Who now after reading the tale of the Parish Boy’s Progress could forget such distinct and peculiar individuals of such a unique countenance as the kind-hearted Oliver Twist, or the distressing and pitiable prostitute Nancy, or the grim and menacing Bill Sikes, or the crafty and zealous Artful Dodger, whose shabby clothes and light fingers are that of legend?

And if you intend to fully immerse your feet into the boots of men who were poorly and unjustly subject to the often invisible yet ever insidious prejudices that were instilled into their bones like the marrow, you need look no further than in Chuck’s devilish and altogether hideous depiction of the slithery and cantankerous Fagin, or as he is so ludicrously and unashamedly named by Chuck on numerous accounts, appropriately, or if you so choose to say inappropriately, “The Jew”, whose slimy appearances across this work of satirical fiction are so villainous and sneaky in nature and dripping with a viscous coating of antisemitism that has since been laid bare by many critics for decades, with no attempt from the author to even try to cover up such blatant brushstrokes of racial slander, that it is to the dear reader most utterly hilarious in nature to read it straight from the horses prejudicial mouth.

By this point you should also note how I, much like our friend and pillow fluffer Chuck, have developed a tendency across this written essay to hold the sentence hostage for as long as I feasibly can while making the very best of friends with the virtuous and ever continuous source of salvation for our extended paragraphs of literate bile, the comma, which henceforth must be abused until it is battered and blue and has left the mental lungs of a readers brain gasping for air as if they were to have been submerged into the depths of our own continuous stream of misshapen and festering consciousness. And if you so dearly wish, for whatever absurd reason in this the year of our lord the twenty-second year of the new millennium, to honour and truly encapsulate the style and impetuous scribble of Mr Chuck himself, I strongly suggest from one who was subject to his style from page one to page four-hundred and fifty-five, that you also include this piece of advice into your own work and put it to good use, if such a thing is possible.

Furthermore, you should also make no attempt to readjust your plot into one that is fluid and easy to read without major jumps and bounds across the infinite strings of the incoherent spiderweb of characters and plot points, drawn together by nothing more than sheer coincidence and luck.

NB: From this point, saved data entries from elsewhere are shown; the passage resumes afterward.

Computed values

Compound	Space group	measured	Theory	C33 [GPa]	C44 [GPa]	C66 [GPa]
perovskite KNiF3	Pm-3m	-	optB88-vdW	158	35.5	35.5
beta-dimolybdenum nitride	-	-	r2SCAN0	430	55.5	185
BaV2O6·H2O	P2_12_12_1, No. 19	-	PBE0	30.5	11.9	25.5
Ti2AlC MAX phase	P63/mmc	-	OFR2	292	118	127
euclase (BeAlSiO4(OH))	-	-	r2SCAN+D4	330	111	83.3
calcium metagermanate perovskite	Pnma, No. 62	-	BLYP	270	100	121
Sr(NO3)2	Pa-3	C44 15.9 GPa (293 K, ultrasonic)	LAK	48.9	21.6	21.6
sylvanite (AgAuTe4)	-	-	r2SCAN+D3	86.7	16.7	28.8
fcc platinum	-	C44 76.5 GPa (single crystal, 300 K)	revTPSS	357	77.6	77.6
rock-salt rubidium chloride	Fm-3m, No. 225	C44 4.7 GPa (single crystal, 300 K)	vdW-DF2	42.8	4.7	4.7
titanite-type CaSi2O5	C2/c, No. 15	-	vdW-DF3-opt2	357	21.4	88.4
CaSnO3	Pnma	-	DFT (PBEsol)	247	71.7	90.9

Calculated properties

crystal  space group  method  result
Cs6CaS4  P63mc  DFT-HSE06  calculated minimum direct energy gap 2.95 eV; calculated band gap including spin-orbit coupling 2.95 eV
RbCdZrF7  Cmcm, no. 63  DFT-HSE06  calculated minimum direct energy gap 7.54 eV; calculated band gap including spin-orbit coupling 7.53 eV
KEuBeF6  P21/m, no. 11  DFT-r2SCAN  calculated minimum direct energy gap 1.02 eV
KSrBe2(BO3)2F  P63/m, no. 176  GW (G0W0@r²SCAN)  calculated minimum direct energy gap 8.47 eV; QP renormalization factor Z_VBM 0.81; Z factor at the conduction band edge 0.88; calculated band gap including spin-orbit coupling 8.26 eV; calculated smallest direct gap including spin–orbit coupling (SOC) 8.47 eV
C4H6ClLiO6  P-1, no. 2  GW (G0W0@r²SCAN)  calculated minimum direct energy gap 9.45 eV; QP renormalization factor Z_VBM 0.82; Z factor at the conduction band edge 0.84
Pb2UO5  C2/c, no. 15  DFT-HSE06  calculated minimum direct energy gap 3.19 eV; calculated band gap including spin-orbit coupling 2.88 eV; calculated smallest direct gap including spin–orbit coupling (SOC) 2.95 eV
CsCo2PdBr8  R-3, no. 148  DFT-HSE06  calculated minimum direct energy gap 1.15 eV
CsKMnBr4  P21/m, no. 11  DFT-HSE06  calculated minimum direct energy gap 4.73 eV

ωB97M-V//ωB97X-D3(BJ) predicts that anion dissociation (CBrI₃⁻ → CI₃ + Br⁻, gas phase) (remark: not checked against measurements) has a dissociation energy at 0 K of 0.84 eV.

{"compound": "tetragonal Ga3AsSb2", "space_group": "I-4m2", "method": "r²SCAN", "lowest q = 0 optical phonon frequency ν_opt (minus sign if imaginary) [cm^-1]": 56.89}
crystal  space group  system  functional  result
AuCuSn₂  P-6m2  -0.8% biaxial strain in the (0001) plane  MACE-MPA-0 (machine-learned potential)  average volume per atom 21 Å3/atom
In₈Te₂Se₅S  -  two-dimensional crystal, +3% uniaxial strain in its plane, at right angles to a shortest lattice vector  MACE-MPA-0 (machine-learned potential)  energy relative to the unstrained structure 4.534 meV atom⁻¹; uniaxial stress (tension positive) 1.294 N/m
{"compound": "bare TiN(100)", "system": "reaction [CH3O]* + Hf(NMe2)4 → NMe2* + [CH3O]Hf(NMe2)3 (Hf(NMe2)4 = tetrakis(dimethylamido)hafnium) at a full inhibitor layer of trimethoxy(propyl)silane (bound by Si(nPr)(OMe)3 → SiC5H13O2* + CH3O*; 1.7 per nm²), less one molecule per cell,, 1.78 nm² cell", "method": "optB88-vdW//r2SCAN+rVV10", "remark": "not checked against measurements; from a constrained structure, not a true saddle; its electronic state is in doubt; the constraint may raise the top; the products lie above the transition state", "ETS relative to the separated reactants [eV]": -0.74}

Should the separate scenes and chapters be tied by some integral pattern, and clues to location and point of view weaved in seamlessly so as to help the dear reader understand that the change in curtain to a different scene is relevant?

Not at all.

Should we remain silent as an author in order to retain immersion for our dear reader and trust in their intelligence to follow along with a well structured and totally not slapped together sequence of events that would otherwise make no sense if not outright talked about out loud under fear that we have confused the reader beyond a reasonable doubt?

Not at all.

Should we, not only, make no attempt to review or reanalyse the structure of our written plot and prose, but also state that you are extremely aware of these faults and flaws and not only further put aside any endeavour to fix it, but then boldly and proudly admit to being wholly and terrifyingly guilty of such matters while breaking, shattering, ripping, tearing and grinding and washing away the last remains of the fourth wall via the frequent and irritating communications to the reader directly to explain to them the reasoning for your haphazard storytelling and thus duly break, shatter, rip, tear and grind and wash away their immersion into the story you’ve tried so hard to pull them into?

Why of course, because then you have truly mastered how to write like Chuck.

But one must the wonder, of course, why he is considered the greatest of his time, nay of all time?

Thank you for reading and have a beautiful day!